=== Task description ===
Read the lines below. Copy out any that hold the string "Cmcm".

=== Data ===
rubidium magnesium phosphate in Pna2<sub>1</sub>
functional: DFT-r2SCAN
number of electrons in occupied 4p states per Rb atom: 6.0
Rb 4p-band center vs. VBM (occupied states): -8.74 eV
number of electrons in occupied 3p states per P atom: 1.0
P 3p-band center vs. VBM (occupied states): -4.62 eV
number of electrons in occupied 2p states per O atom: 5.2
O 2p-band center vs. VBM (occupied states): -2.32 eV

First-principles data

## CoCr(BO<sub>3</sub>)<sub>2</sub> (R-3, no. 148), temp. 300 K
r2SCAN+U results
cubic forces at classical thermal displacements percent of harmonic: 12
four phonon percent of heat carrying phonons scattering: 2
tunnelling percent of conductivity: 1

## calcium thiogallate (Cccm, no. 66)
r2SCAN results
mean on site force constant (Ca): 48 N/m
mean on site force constant (Ga): 191 N/m
mean on site force constant (S): 138 N/m

## TiSnF<sub>6</sub> (C2/c, no. 15), n-type carriers
HSE06 + spin-orbit coupling results
remark: The electrons are so heavy that they may hop rather than move in bands, which the calculation assumes
Seebeck coefficient at 300 K (doping 1e+18 per cm³): -769 μV/K
Seebeck coefficient at 300 K (doping 1e+19 per cm³): -571 μV/K
Seebeck coefficient at 300 K (doping 1e+20 per cm³): -374 μV/K
Seebeck coefficient at 300 K (doping 1e+21 per cm³): -186 μV/K

## FeIr2 (Cmcm)
r2SCAN results
percent change of axes for 1 percent of volume (a): 0.31
percent change of axes for 1 percent of volume (b): 0.36
percent change of axes for 1 percent of volume (c): 0.33

## YAgMgTe<sub>3</sub> (P2<sub>1</sub>/m, no. 11)
r2SCAN + spin-orbit coupling results
remark: The undoped crystal's own electrons and holes change the coefficient by 10 μV/K or more up to 10¹⁸ per cm³ at 600 K and up to 10¹⁹ at 900 K, and the second set's often at heavier doping and lower temperature too. Those values, of which some even have their sign reversed, hang on the gap, and on giving electrons and holes the same relaxation time. r2SCAN usually makes a gap too narrow. HSE06 gives these bands a gap of 0.89 eV
undoped conductivity over relaxation time (best conducting, 300 K): 1.7e-05 ×10¹⁸ per Ω m s
undoped conductivity over relaxation time (best conducting, 600 K): 0.018 ×10¹⁸ per Ω m s
undoped conductivity over relaxation time (best conducting, 900 K): 0.25 ×10¹⁸ per Ω m s
undoped conductivity over relaxation time (second, 300 K): 1.7e-05 ×10¹⁸ per Ω m s
undoped conductivity over relaxation time (second, 600 K): 0.014 ×10¹⁸ per Ω m s
undoped conductivity over relaxation time (second, 900 K): 0.17 ×10¹⁸ per Ω m s

## Cu<sub>2</sub>ScF<sub>8</sub> (C2/m, no. 12)
r2SCAN results
remark: has imaginary modes; may be too low, without LO-TO splitting
highest phonon frequency: 635 cm-1

## BaBi<sub>2</sub>Mo<sub>4</sub>O<sub>16</sub> (C2/c, no. 15)
r2SCAN results
rms displacement at 298 K (Ba, a): 0.129 Å
rms displacement at 298 K (Ba, b): 0.100 Å
rms displacement at 298 K (Ba, c): 0.120 Å
rms displacement at 298 K (Bi, a): 0.098 Å
rms displacement at 298 K (Bi, b): 0.104 Å
rms displacement at 298 K (Bi, c): 0.104 Å

## Ti4SiN2 (Cmcm)
r2SCAN results
electron phonon coupling lambda: 0.40
three lowest branches share of lambda: 17 %
superconducting temperature: 0.59 K
superconducting temperature anisotropic: 0.68 K
superconducting temperature by McMillan's formula: 0.69 K
superconducting temperature by Allen and Dynes formula: 0.70 K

First-principles data

BaAsN [C2/m] was studied in r²SCAN+rVV10, where its average Bader volume per Ba atom equals 29.3 Å³, its average Bader volume per As atom equals 32.8 Å³ and its average Bader volume per N atom equals 18.5 Å³.

In experiments on LaBS3 (Pna21), the band gap is 2.9 eV (powder, diffuse reflectance). LaBS3 [Pna21] was studied in HSE, where its calculated band gap equals 3.47 eV.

Within r²SCAN+rVV10, K₄(O₂)Br₃ [C2/c] is found to have a computed E_gap of 1.05 eV.
PdAlIrO₆ [P3̄1c] was studied in HSE06, where its computed E_gap equals 0.00 eV.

First-principles data

Task: estimate the PBEsol result for zinc silicon phosphide (ZnSiP2) (space group Fdd2, No. 43).
Answer: mean electron mass 0.34 electron masses
Experimentally, ZnSiP2 (I-42d) has an electron mass of 0.4 m_e (single crystal).

Task: estimate the MS1 result for Y2CI2 (space group P-3m1, No. 164).
Answer: mean electron mass 0.47 electron masses

Task: estimate the PBEsol result for Be2Zn2STe3 (space group Pmm2, No. 25).
Answer: mean electron mass 0.31 electron masses

Q: What does rVV10 give for MnC2O6 (space group R-3) (remark: doubtful)?
A: The mean electron mass is 1.63 electron masses.

Task: estimate the r2SCAN result for Ba5Se3STe (space group Cm, No. 8) (remark: doubtful).
Answer: mean electron mass 0.42 electron masses

Q: What does PBEsol give for Li4SnPbS4Se2 (space group Cm, No. 8)?
A: The mean electron mass is 0.67 electron masses.

Task: estimate the LAK result for Sb2SeTe2 (space group P-1, No. 2).
Answer: mean electron mass 0.13 electron masses

Q: What does PBEsol give for GaB4As4Sb (space group I-4, No. 82)?
A: The mean electron mass is 0.30 electron masses.

Task: estimate the BLYP result for Li3PTe2Se2 (space group Pc, No. 7).
Answer: mean electron mass 0.79 electron masses

Task: estimate the GLLB-SC result for Ga5BN6 (space group P-62m, No. 189).
Answer: mean electron mass 0.27 electron masses

Task: estimate the HSE06 result for MgAl2SnO6 (space group R3, No. 146).
Answer: mean electron mass 0.39 electron masses

Q: What does LDA give for AgZn2AlS4 (space group I-42m, No. 121)?
A: The mean electron mass is 0.18 electron masses.

Task: estimate the r2SCAN result for SrSiAs2O8 (space group C2/m, No. 12).
Answer: mean electron mass 0.47 electron masses

Task: estimate the r2SCAN result for RbHgBr3 (space group C2/m, No. 12).
Answer: mean electron mass 0.44 electron masses

Q: What does PBEsol give for Ba4SrCaO6 (space group C2/m)?
A: The mean electron mass is 0.50 electron masses.

Q: What does rVV10 give for sodium hexachlorozirconate (Na2ZrCl6) (space group R-3, No. 148) (remark: doubtful)?
A: The mean electron mass is 3.32 electron masses.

| Compound | Symmetry | Case | Theory | Remark | Theoretical smallest direct gap [eV] | experimental value |
|---|---|---|---|---|---|---|
| aluminum gallium arsenide (AlGa5As6) | P31m | - | HSE06@PBE | - | 1.358 | - |
| CuBiNCl | R3m | - | r²SCAN+rVV10 | - | 0.700 | - |
| In2SeS | R3m | at 6 GPa | HSE06@PBE | - | 1.387 | - |
| CdHgZn2S4 | P3m1 | at 4 GPa | r²SCAN+D3(BJ) | - | 1.213 | - |
| GeSb2Te4 | - | sheet | PW91 | - | 0.540 | - |
| sodium yttrium copper sulfide (NaY2CuS4) | Cmcm | - | DFT-PBEsol | - | 0.948 | - |
| SiGeN2F2 | Cmmm | at 3 GPa | PBE+D3(BJ) | doubtful | 1.591 | - |
| nickel zirconium oxide (NiZrO3) | R3c | - | DFT-PBEsol | - | 1.226 | - |
| indium gallium aluminum oxide (In2GaAlO6) | R3 | (0001) in-plane biaxial strain of +2.4% | HSE06@PBE | - | 3.557 | - |
| wurtzite AlAs | P63mc | - | DFT (LDA) | - | 1.745 | AlAs (zincblende, F-43m): smallest direct gap 2.95 eV (300 K) |
| GeSi3 | P2_1/m | - | GW (G0W0@PBE) | - | 0.778 | - |
| ScAsSe2Te | - | 2D sheet, with the lattice vectors of ScSbSe2Te | hybrid DFT (HSE06) | - | 0.594 | - |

Rh2Zn5 in Pbam by r2SCAN => mean atomic volume 14.5 Å³ per atom
MoFeP in P-62m by r2SCAN => mean atomic volume 12.2 Å³ per atom
Y3InC3 in Pmma by r2SCAN => mean atomic volume 18.7 Å³ per atom
HfNb3(PO4)6 in R3 by r2SCAN => mean atomic volume 14.6 Å³ per atom
CaLaPd4Ga2 in P-6m2 by r2SCAN => mean atomic volume 20.0 Å³ per atom
Mg2HgF6 in P-31m by r2SCAN => mean atomic volume 12.7 Å³ per atom
Na2CePaTe4 in P2/m by r2SCAN+rVV10 => mean atomic volume 32.7 Å³ per atom
TlMnScTe3 in Cmcm by r2SCAN+rVV10 => mean atomic volume 29.7 Å³ per atom
Dy3O4Br in Cmcm by r2SCAN => mean atomic volume 17.2 Å³ per atom
C10H14F3NO3S in P21 by r2SCAN+rVV10 => mean atomic volume 9.5 Å³ per atom
MgPd14In in P4/mmm by r2SCAN => mean atomic volume 15.2 Å³ per atom
Cd4Te3S in Pmn2_1 by r2SCAN+rVV10 => mean atomic volume 32.0 Å³ per atom
ZrTi2Au in Ama2 by r2SCAN => mean atomic volume 18.1 Å³ per atom
LiPuO2(AsO4) in P-1 by r2SCAN => mean atomic volume 14.2 Å³ per atom
Y2ZrRu in Imm2 by r2SCAN => mean atomic volume 24.2 Å³ per atom
MgSc6Te8 in Fm-3m by r2SCAN+rVV10 => mean atomic volume 26.6 Å³ per atom
C19H17BrO2 in P-1 by r2SCAN+rVV10 => mean atomic volume 9.8 Å³ per atom
CaMgSn in P-62m by r2SCAN => mean atomic volume 26.7 Å³ per atom; vs experimental value: CaMgSn (Pnma): volume = 26.68 Å³/atom (diffraction)
C5H3Ag2N2O5V in P-1 by r2SCAN+rVV10 => mean atomic volume 10.9 Å³ per atom
AcNpO4(OH)2 in P-1 by r2SCAN => mean atomic volume 13.8 Å³ per atom
Na3LaCe2S6 in C2/m by r2SCAN+rVV10 => mean atomic volume 24.7 Å³ per atom
Eu2SiO4 in P21/c by r2SCAN => mean atomic volume 13.8 Å³ per atom; vs experimental value: Eu2SiO4 (Pnma): volume = 14.10 Å³/atom (diffraction)
K3PaNp2O9 in C2 by r2SCAN+U => mean atomic volume 16.1 Å³ per atom
KNa2PuO5 in Immm by r2SCAN+U => mean atomic volume 15.3 Å³ per atom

First-principles data

AgGaTe₃Zn(010) (Cm) (8.7 Å film) was studied in PBEsol, where its E_vac − E_VBM equals 5.1 eV.
Within r²SCAN, substitutional Co on the Sn site in NiAs-type IrSn (8.33% Co) is found to have a lattice constant a of 3.961 Å, a lattice constant c of 5.621 Å, an average distance from the impurity site to the 6 nearest atoms of 2.562 Å and a volumetric strain based on volume per atom of -1.629 %.
RuTa₅(110) (C2/m) (9.2 Å film) was studied in PBEsol, where its N(E) within ~0.2 eV of E_F equals 0.833 states/eV per atom.
Within HSE06, CdCu₂S₃SeSi(010) (Cm) (3.9 Å film) is found to have a theoretical minimum direct energy gap of 3.081 eV.
Within r²SCAN+rVV10, CNNbTi (C2/m) is found to have an average volume per atom of 10 A^3/atom.
Within PET-OMat-S (machine-learned potential), a neutral Sn vacancy defect in Sb₃Sc₁₀Sn₃ (P-62m) (32-atom cell, from the pure elements) is found to have a formation enthalpy of 3.2 eV.
Within r²SCAN+D4, CuGaO₃SSr₂(100) (P4/nmm) (3.8 Å film) is found to have a theoretical VBM–CBM gap of 0.0 eV. Measurements on bulk CuGaO3SSr2 (P4/nmm) find a band gap of 2.43 eV (powder, diffuse reflectance).
Within MACE-MPA-0 (machine-learned potential), a Ni substitutional (14-fold site) in Ti (P6/mmm) (1 in 36) is found to have a substitutional energy of 0.2 eV.
Within LDA, substitutional Y on the In site in TiAl3-type InPd₃ (20% Y) is found to have a N(E) within ~0.4 eV of E_F of 0.516 states/eV per atom.
Within r²SCAN, substitutional Si on the Ge site in Fe₆GaGe (P4/mmm) (1 in 4) is found to have a substitutional energy of -0.5 eV.
Within PBEsol, Pd₂Ti(001) (I4/mmm) (17.2 Å film) is found to have a vacuum work function of 4.7 eV.
Within PET-OMat-S (machine-learned potential), the (11-20) surface of CsPrS2 (R-3m) (8.4 Å film) is found to have a surface formation energy of 0.5 J m-2.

Calculated properties

Ta on the Cu site at the (101)[010] symmetric tilt grain boundary of θ-CuAl2, with 1.08 solute atoms per square nanometre by DFT-PBEsol (remark: not checked against measurements; a lower structure of the clean boundary exists) -> segregation energy from the same sort of site in bulk CuAl2 (negative if bound) (most stable site) -0.28 eV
Computed values

According to GGA-PBEsol, the close-packed A-step edge (square microfacet) on the (111) face of nickel disilicide (NiSi2) (fluorite structure, unreconstructed, terrace ending in a whole Si-Ni-Si layer, one layer high, from the vicinal (223) surface with terraces 15.4 Å wide, lowest-energy edge termination in PBEsol at midway chemical potentials, whose least coordinated atom is Si with 5 neighbours, stoichiometric, mean over the Ni atoms with 7 neighbours within 2.80 Å) has an outward displacement from the bulk site (normal to the vicinal surface) of -0.02 Å, a mean change in its bond lengths from the bulk of -0.6 % and a centre of its occupied d states (relative to the Fermi level) of -3.23 eV.
According to GGA-PBEsol, the surface step with line direction [001] on the (110) plane of cubic nickel monoaluminide (NiAl) (Pm-3m) (1 ML step without reconstruction, from vicinal (430) (w_terrace = 14.2 Å), 2nd most stable step-edge termination at mid-range μ in PBEsol, CN_min = 8 (Ni), ΔN_Al = −0.5 per period referenced to bulk and terraces, at the 8-coordinate Ni site, neighbour cutoff 2.98 Å) has an outward displacement from the bulk site (normal to the vicinal surface) of -0.17 Å, a mean change in its bond lengths from the bulk of -2.4 % and a centre of its occupied d states (relative to the Fermi level) of -1.55 eV.
At the GGA-PBEsol level, the step along [001] on the (110) surface of MoSi2 (C11b structure, unreconstructed, one layer high, from the vicinal (530) surface with terraces 9.0 Å wide, mean over the Si atoms with 6 neighbours within 3.13 Å) shows an outward displacement from the bulk site (normal to the vicinal surface) of 0.00 Å and a mean change in its bond lengths from the bulk of -0.3 %.
At the r²SCAN level, a (211) slab of cubic ruthenium aluminide (RuAl) (Pm-3m) (bulk cleaved between layers separated by 1.22 Å, 15.8 Å slab with Ru and Al in each terminating layer, 1×1 in-plane cell, outermost Al after relaxation) (remark: r2SCAN probably overstates the clean faces' magnetism) shows an outward displacement from the bulk site of -0.09 Å, a lateral displacement from the bulk site of 0.09 Å, a Bader charge of 1.51 e, a shortest Al-Ru distance of 2.478 Å and an atomic magnetic moment of 0.01 μB.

=== Result of this task ===
## FeIr2 (Cmcm)
## Ti4SiN2 (Cmcm)
| sodium yttrium copper sulfide (NaY2CuS4) | Cmcm | - | DFT-PBEsol | - | 0.948 | - |
TlMnScTe3 in Cmcm by r2SCAN+rVV10 => mean atomic volume 29.7 Å³ per atom
Dy3O4Br in Cmcm by r2SCAN => mean atomic volume 17.2 Å³ per atom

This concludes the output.